What the exercise asks: Find the line with "AgHgAsO4, Fdd2, (010)" in the entries below. Repeat it, every following line, and the line with "MgNiAs2O7, P21/c, -, r²SCAN+U, elastic", exactly and with nothing added.

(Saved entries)
>>>>

Calculated properties

Crystal, Space group, Case, Method, Remark, Result
Nb2CN, P4/mmm, ε_biax = +1% in the (001) plane, SCAN, doubtful, strain energy 4.597 meV per atom
LaYGeI2, R3m, ε_biax = +2% in the (0001) plane, PBE+D3(BJ), -, strain energy 5.906 meV per atom; mean in-plane normal stress in the tension-positive convention 1.386 GPa
V2NbTa2C5, Immm, uniaxial [010] strain of -1.2%, MACE-MPA-0 (machine-learned potential), -, strain energy 2.970 meV per atom; uniaxial tensile stress (negative in compression) -7.707 GPa
FePdNiPt, P4/mmm, ε_biax = -2.4% in the (001) plane, EAM (force field), -, strain energy 7.925 meV per atom; mean in-plane normal stress in the tension-positive convention -4.293 GPa
KPtS6I, P312, +1.5% biaxial strain in the (10-10) plane, MACE-MPA-0 (machine-learned potential), -, strain energy 1.117 meV per atom; mean in-plane normal stress in the tension-positive convention 0.391 GPa
Li5AgO2S, P4/mmm, +0.75% uniaxial strain along [100], MACE-MPA-0 (machine-learned potential), -, strain energy 0.192 meV per atom; uniaxial tensile stress (negative in compression) 0.588 GPa
KNa3In2Al2, P-4m2, uniaxial [110] strain of +1%, MACE-MPA-0 (machine-learned potential), -, strain energy 0.168 meV per atom; uniaxial tensile stress (negative in compression) 0.209 GPa
Ta2Nb2CuAgAl10, I4/mmm, ε_biax = +1% in the (001) plane, DFT-PBE, -, strain energy 2.301 meV per atom; mean in-plane normal stress in the tension-positive convention 2.453 GPa
Cs4Au6S5, P31m, -0.5% uniaxial strain along [11-20], PET-OMat-S+D3(BJ) (machine-learned potential), -, strain energy 0.003 meV per atom; uniaxial tensile stress (negative in compression) -0.048 GPa
Ge9Si, R3m, ε_biax = -0.5% in the (0001) plane, DFT-PBEsol, -, strain energy 0.693 meV per atom; mean in-plane normal stress in the tension-positive convention -0.871 GPa
Ga2AlAs3, I-4m2, +1% biaxial strain in the (001) plane, DFT-r2SCAN, -, strain energy 1.732 meV per atom; mean in-plane normal stress in the tension-positive convention 1.193 GPa
pre-perovskite lead titanate, -, ε_biax = +1.5% in the (001) plane, PET-OMat-S (machine-learned potential), -, strain energy 1.327 meV per atom; mean in-plane normal stress in the tension-positive convention 0.920 GPa
Al2PSb, P3m1, uniaxial [11-20] strain of -3%, PBE+D4, -, strain energy 7.268 meV per atom; uniaxial tensile stress (negative in compression) -3.237 GPa
Sr2Cu3O4Br2, I4/mmm, uniaxial [001] strain of +0.5%, SevenNet-l3i5 (machine-learned potential), -, strain energy 0.050 meV per atom; uniaxial tensile stress (negative in compression) 0.164 GPa
La2O3 (lanthanum oxide), P-3m1, ε_biax = -2.4% in the (10-10) plane, r2SCAN+D4, -, strain energy 7.868 meV per atom; mean in-plane normal stress in the tension-positive convention -3.316 GPa
Hf2ZrTiO8, P-42m, ε_biax = +0.75% in the (001) plane, PET-OMat-S (machine-learned potential), -, strain energy 1.604 meV per atom; mean in-plane normal stress in the tension-positive convention 3.050 GPa
MgCd3Te4, Cm, ε_biax = +2.4% in the (010) plane, PET-OMat-S (machine-learned potential), -, strain energy 6.938 meV per atom; mean in-plane normal stress in the tension-positive convention 1.295 GPa
alpha-quartz silica, P3_121, "+1.5% biaxial strain parallel to (0001), zero out-of-plane strain", non-SCC DFTB (tight binding), -, strain energy 1.277 meV per atom; mean in-plane normal stress in the tension-positive convention 1.075 GPa
SnZrSe2Te2, -, "sheet, +2.4% biaxial strain in its plane", PET-OMAD-S (machine-learned potential), -, strain energy 8.672 meV per atom; mean normal membrane stress (tension positive) 1.246 N/m
Al2PAs, P-4m2, -1.2% biaxial strain in the (001) plane, DFT-PBE, -, strain energy 2.426 meV per atom; mean in-plane normal stress in the tension-positive convention -1.466 GPa
Cu2GaAlO4, P-3m1, ε_biax = +2.4% in the (10-10) plane, LDA+U, -, strain energy 16.24 meV per atom; mean in-plane normal stress in the tension-positive convention 10.21 GPa
GaAl2P2As, Imm2, +3% shear strain between [001] and [100], DFT-PBE, -, strain energy 3.601 meV per atom; shear stress 1.760 GPa
NdFeNi4, P-6m2, uniaxial [0001] strain of -2.4%, MACE-MPA-0 (machine-learned potential), -, strain energy 5.128 meV per atom; uniaxial tensile stress (negative in compression) -4.743 GPa
ZnS (zinc sulfide), P3m1, ε_biax = +1.2% in the (0001) plane, PET-OMat-S (machine-learned potential), -, strain energy 2.633 meV per atom; mean in-plane normal stress in the tension-positive convention 1.717 GPa
HfZrN2, Pmmn, -1% biaxial strain in the (001) plane, SevenNet-0 (machine-learned potential), -, strain energy 3.303 meV per atom; mean in-plane normal stress in the tension-positive convention -4.492 GPa
HgBa2CuO4, P4/mmm, uniaxial [100] strain of +0.5%, MACE-MPA-0 (machine-learned potential), -, strain energy 0.151 meV per atom; uniaxial tensile stress (negative in compression) 0.517 GPa
Ga3AlN4, Pm, "-3% biaxial strain parallel to (001), zero out-of-plane strain", PET-OMAD-S (machine-learned potential), -, strain energy 29.66 meV per atom; mean in-plane normal stress in the tension-positive convention -15.09 GPa
Al6As2PSb3, Cm, under +0.75% shear between [100] and [010], PET-OMat-S (machine-learned potential), -, strain energy 0.142 meV per atom; shear stress 0.246 GPa
lacunar spinel Mo4AlS8, F-43m, ε_biax = -0.75% in the (001) plane, MACE-MPA-0 (machine-learned potential), -, strain energy 0.966 meV per atom; mean in-plane normal stress in the tension-positive convention -1.142 GPa
Ge2SeTe, Cm, uniaxial [010] strain of +1.5%, DFT-r2SCAN, -, strain energy 1.198 meV per atom; uniaxial tensile stress (negative in compression) 0.986 GPa
Sc5Al3N8, R-3m, "uniaxial ε_[1-100] = -4.5%, ε_⊥ = 0", DFT-r2SCAN, -, strain energy 33.33 meV per atom; uniaxial tensile stress (negative in compression) -23.64 GPa
Ga2NP, P-4m2, uniaxial [100] strain of -3.6%, PET-MAD-S 1.6 (machine-learned potential), -, strain energy 11.91 meV per atom; uniaxial tensile stress (negative in compression) -6.648 GPa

formula; space group; case; functional; remark; result; experiment
VCr5Si2; P-4m2; -; LDA; doubtful: it includes the strain energy of another functional's geometry; energy of mixing from V3Si and Cr3Si in the Pm-3n structure -27.69 meV/atom; -
Au; -; (111) film, about 9 Å thick, with Mo for the outermost Au; PBEsol; -; largest spin moment on one atom 0.000 μB; -
Hf1 O6 S2 Sn1 Zr2; Fmm2, #42; Ti dopant on a Zr site, 1/4 substitution; HSE06; -; "calculated widest gap near the Fermi level 3.160 eV; calculated gap between filled and empty levels 3.160 eV"; -
cobalt nickel silicide (CoNi3Si8); Pm-3m, #221; Ag dopant on a Ni site, 1/6 substitution; PBE; -; substitution energy 3.5 eV; -
silver copper sulfide(010) slab; Cmcm, #63; 10.1 Å thick layer; HSE06; -; calculated band gap 1.3 eV; bulk AgCuS (room-temperature orthorhombic (beta), Cmc21): band gap = 1.25 eV (powder, 300 K, diffuse reflectance)
ordered ZrSe1.5S0.5; Cm, #8; two-dimensional structure, N = 2 layers; revTPSS; doubtful; ionization potential 5.7 eV; -
ordered Hf0.5Zr0.25Ti0.25N; Pmmm, #47; -; PBEsol; -; formation energy -2.0 eV per atom; -
ordered Sn0.5Ge0.5Sb2Te4; Cm, #8; two-dimensional structure, 1-layer-thick film; HSE06+D3(BJ); doubtful; electron affinity 4.7 eV; -
ordered Hf0.5Zr0.5Se2(11-20) slab; R-3m, #166; 9.9 Å thick layer; r²SCAN; doubtful: it includes the strain energy of another functional's geometry; surface energy -0.4 J/m²; -
ZrO2; P42/nmc; -; rigid-ion Morse (force field); doubtful; volume 11 Å³ per atom; volume = 11.16 Å³/atom (diffraction)
wurtzite aluminum arsenide(11-20) slab; P6_3mc, #186; 6.0 Å thick layer; RPBE+D3; doubtful: it includes the strain energy of another functional's geometry; surface energy 0.8 J/m²; -
Al2CS; Cm; neutral Al vacancy (4-fold site), under -1.6% of biaxial strain in the (11-20) plane (on the ordered crystal's own axes), 32-atom cell; SCAN; doubtful: the moment doesn't fit the electron count, so bands are partly filled on this k-mesh; "net spin moment of the cell 1.222 μB; largest spin moment on one atom 0.491 μB"; -
Mo3Se4; R-3m; sheet, 2 layers; PBE+D3(BJ); -; density of states within about 0.2 eV of the Fermi level 0.591 states/eV per atom; -
intermetallic Fe3Ga; -; (111)-cut slab, ~8 Å thick; LDA; -; work function 4.9 eV; -
manganese zinc bromide (MnZnBr4); P2/m, #10; -; LDA; -; largest spin moment on one atom 4.255 μB; -
Hf3TaTi4Si8; Pm; neutral Ta interstitial, 32-atom cell, from the pure elements; PET-OMat-S (machine-learned potential); -; formation energy 5.0 eV; -
ordered GaP0.5As0.5(11-20) slab; P3m1, #156; 3.9 Å thick layer; PBEsol; -; surface energy 0.6 J/m²; -
B1 yttrium nitride; -; Hf dopant on an Y site, 1/16 substitution; SCAN; doubtful: it includes the strain energy of another functional's geometry; substitution energy -0.2 eV; -
ordered SrBrCl0.5I0.5; P3m1, #156; -; LDA; -; "hole mass (harmonic mean over directions) 2.132 m_e; highest zone-centre vibration of the computed cell 189.6 cm⁻¹"; -
intermetallic CaMnBi2; P4/nmm, #129; -; PBEsol; not the ground state; volume 26 Å³ per atom; volume = 28.05 Å³/atom (diffraction)
ScAl3N4; Cm; (010) surface, 8.0 Å film; PET-OMat-S (machine-learned potential); -; surface energy 1.7 J/m²; -
Cd3ZnS4; P-43m; -; HSE06@PBE; -; calculated band gap 2.3 eV; -
L12 Ag3Mg(111) slab; -; 7.2 Å thick layer; PBE; doubtful: the k-mesh, or the interpolation on it, may be too coarse; work function 4.2 eV; -
hafnium disulfide; P6_3/mmc, #194; -; r²SCAN; -; calculated band gap 0.4 eV; HfS2 (P-3m1): band gap = 2.06 eV (20 K, transmittance and thermoreflectance)
magnesium tin oxide (MgSnO2); P2_1/m, #11; -; PBE0@PBE; -; calculated smallest direct gap 3.844 eV; -
ordered Cd0.5Zn0.5S(11-20) slab; R3m, #160; 7.9 Å thick layer; Stillinger-Weber (force field); -; surface energy 1.0 J/m²; -
HfTiNbN3; Imm2; -; PBEsol; -; "lattice constant a 3.087 Å; lattice constant b 4.363 Å; lattice constant c 9.326 Å"; -
Cl1 Cu3 S3 Te1; R3m, #160; neutral Te-site vacancy, supercell size: 32 atoms, reference: pure elements; PBEsol; doubtful: it includes the strain energy of another functional's geometry; formation energy 2.0 eV; -
MnFeCo3Ni3; P4mm; -; LDA; -; "density of states within about 0.4 eV of the Fermi level 1.372 states/eV per atom; spin polarisation near the Fermi level -9.69 %; largest spin moment on one atom 2.603 μB"; -
tungsten molybdenum nitride (W5MoN6); Pmm2, #25; neutral W-site vacancy (site 3 of 3), supercell of 24 atoms; LAK; doubtful: the average over energy may be far from the value at the Fermi level itself, and can even change the other way; density of states within about 0.4 eV of the Fermi level 0.442 states/eV per atom; -
intermetallic MoFe3; P6_3/mmc, #194; -; CHGNet 0.3.0 (machine-learned potential); -; volume 12 Å³ per atom; -
cubic titanium hydride; -; O dopant on a H site, 1/16 substitution; SevenNet-l3i5 (machine-learned potential); -; substitution energy -3.1 eV; -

DFT results

Crystal, Space group, System, Functional, Result, experiment
Ag2In2SeS3, C2, -, HSE06, theoretical band gap 1.35 eV, -
ZrTiIr, I4mm, spin-orbit: if heavy, "Ziman's formula (on r²SCAN's electron-phonon coupling, with PBEsol's spin-orbit correction)", phonon-limited TCR at room temperature 0.369 % per K, -
magnesium gallium oxide, P21/c, -, r²SCANh, magnetic moment 0.00 μB/atom, -
fayalite (ferrous orthosilicate), -, -, r²SCANh, maximum magnetic moment on an individual atom 3.47 μ_B; saturation magnetisation μ_0M_s 0.00 T; E(lowest non-FM order) − E(FM) -18 meV per magnetic atom, "ordered moment = 3.9 μB (olivine, for Fe, Fe II site, neutron diffraction)"
cubic zirconium oxide sulfide, -, -, r2SCAN, elastic shear modulus 58 GPa; Young's modulus 154 GPa, -
Mo2Ga5 intermetallic, P4/mbm, -, r2SCAN, elastic shear modulus 75 GPa; Young's modulus 193 GPa, -
Cu2SiTe3, Cmc21, -, r²SCAN+rVV10, bulk modulus B0 61 GPa, -
Er2FeGe4 (erbium iron germanide), Amm2, -, r²SCAN+rVV10, mass per unit volume 8.57 g cm⁻³; E_compound − E_competing phases 33 meV per atom; Fermi-level density of states 0.39 per eV per atom, -
BaAu2SnS4 (barium gold tin sulfide), C2221, -, HSE06, highest Γ-point phonon frequency without LO–TO splitting (HSE06) 355 cm^-1; maximum IR mode intensity calculated with HSE06 239 km/mol per formula unit; total IR intensity per unit volume (HSE06) 7.02 km/mol per Å³; HSE06-calculated ratio of the strongest infrared line's strength to the summed strength of all lines 16 %; position of the strongest IR peak (HSE06) 337 cm^-1, -
UHSe, P-6m2, -, r2SCAN, magnetic moment 1.00 μB/atom, -
CuAl3P2Te2, P-4m2, (001) facet, r2SCAN, ionization energy 5.31 eV, -
AgHgAsO4, Fdd2, (010) facet, r2SCAN, surface energy 0.63 J/m², -
MgNiAs2O7, P21/c, -, r²SCAN+U, elastic shear modulus 52 GPa; Young's modulus 135 GPa, -
pseudobrookite iron(III) titanate, -, -, "r²SCAN+U with independent particles and r²SCAN+U's gap, at 589 nm", Δn at 589 nm (for hν < direct Eg) 0.037; refractive index at 589 nm (for photon energies below the direct gap) 2.56, -
CaZn7O8 (calcium zinc oxide), P3m1, (11-20) facet, r2SCAN, surface energy 0.93 J/m², -
LaAuO2, P63/mmc, -, HSE06, theoretical min. direct gap 3.87 eV; theoretical band gap with SOC 3.49 eV; mass per unit volume 7.90 g cm⁻³; E_compound − E_competing phases 25 meV per atom, -
SrSnI4, C2/m, -, "AMSET without the carriers' screening of phonons (r²SCAN's bands fitted to HSE06's, with spin-orbit coupling)", "S (AMSET, ne = 10¹⁹ cm⁻³, T = 900 K) -438 μV K⁻¹; polar optical phonon scattering rate of electrons in the pure crystal at 900 K 1033.7 per ps; fraction of electron scattering due to polar phonons in the pure crystal at 900 K 84 %; electrical conductivity σ calculated with AMSET for 10¹⁹ cm⁻³ electron doping at 900 K 3 S/cm", -
quadruple perovskite AgCu3V4O12, -, -, r²SCAN+U, elastic shear modulus 106 GPa; Young's modulus 276 GPa, -
Y2RhSi (yttrium rhodium silicide), Amm2, -, "phonons alone in r²SCAN, at 300 K", electron MFP at room temperature from r²SCAN 3.4 nm, -
Ba8O7 (barium oxide), Fm-3m, (100) facet, r²SCAN+rVV10, surface energy 0.43 J/m², -
BaGe2O5, Pbam, -, HSE06, theoretical band gap 2.96 eV, -
sodium chromium oxide, P63/mmc, -, r²SCAN+U, volume per atom 10.2 Å³ per atom, -
Fe7Al3 intermetallic, C2/m, -, "r²SCAN, with independent particles", "k (film, λ = 365 nm) 2.51; thin-film refractive index (n) at λ = 365 nm 2.08", -
indium pyrosilicate, P21/c, -, r2SCAN, "lattice contribution to the thermal conductivity along a at room temperature (Boltzmann transport, r2SCAN functional) 7.50 W/m·K; b-axis lattice thermal conductivity at room temperature from the Boltzmann transport equation with r2SCAN 6.26 W/m·K; c-axis lattice thermal conductivity at room temperature from the Boltzmann transport equation with r2SCAN 6.48 W/m·K; mean free path above which phonons carry half of the heat at room temperature (Boltzmann transport, r²SCAN) 49.4 nm; mean κ_lat at room temperature with no phonon–isotope scattering (r2SCAN phonon BTE) 6.83 W/m·K; τ_4ph⁻¹/τ_tot⁻¹ for heat-carrying modes (r2SCAN-BTE, T = 300 K) 7.4 %", -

<<<<

Exercise solution:
AgHgAsO4, Fdd2, (010) facet, r2SCAN, surface energy 0.63 J/m², -
MgNiAs2O7, P21/c, -, r²SCAN+U, elastic shear modulus 52 GPa; Young's modulus 135 GPa, -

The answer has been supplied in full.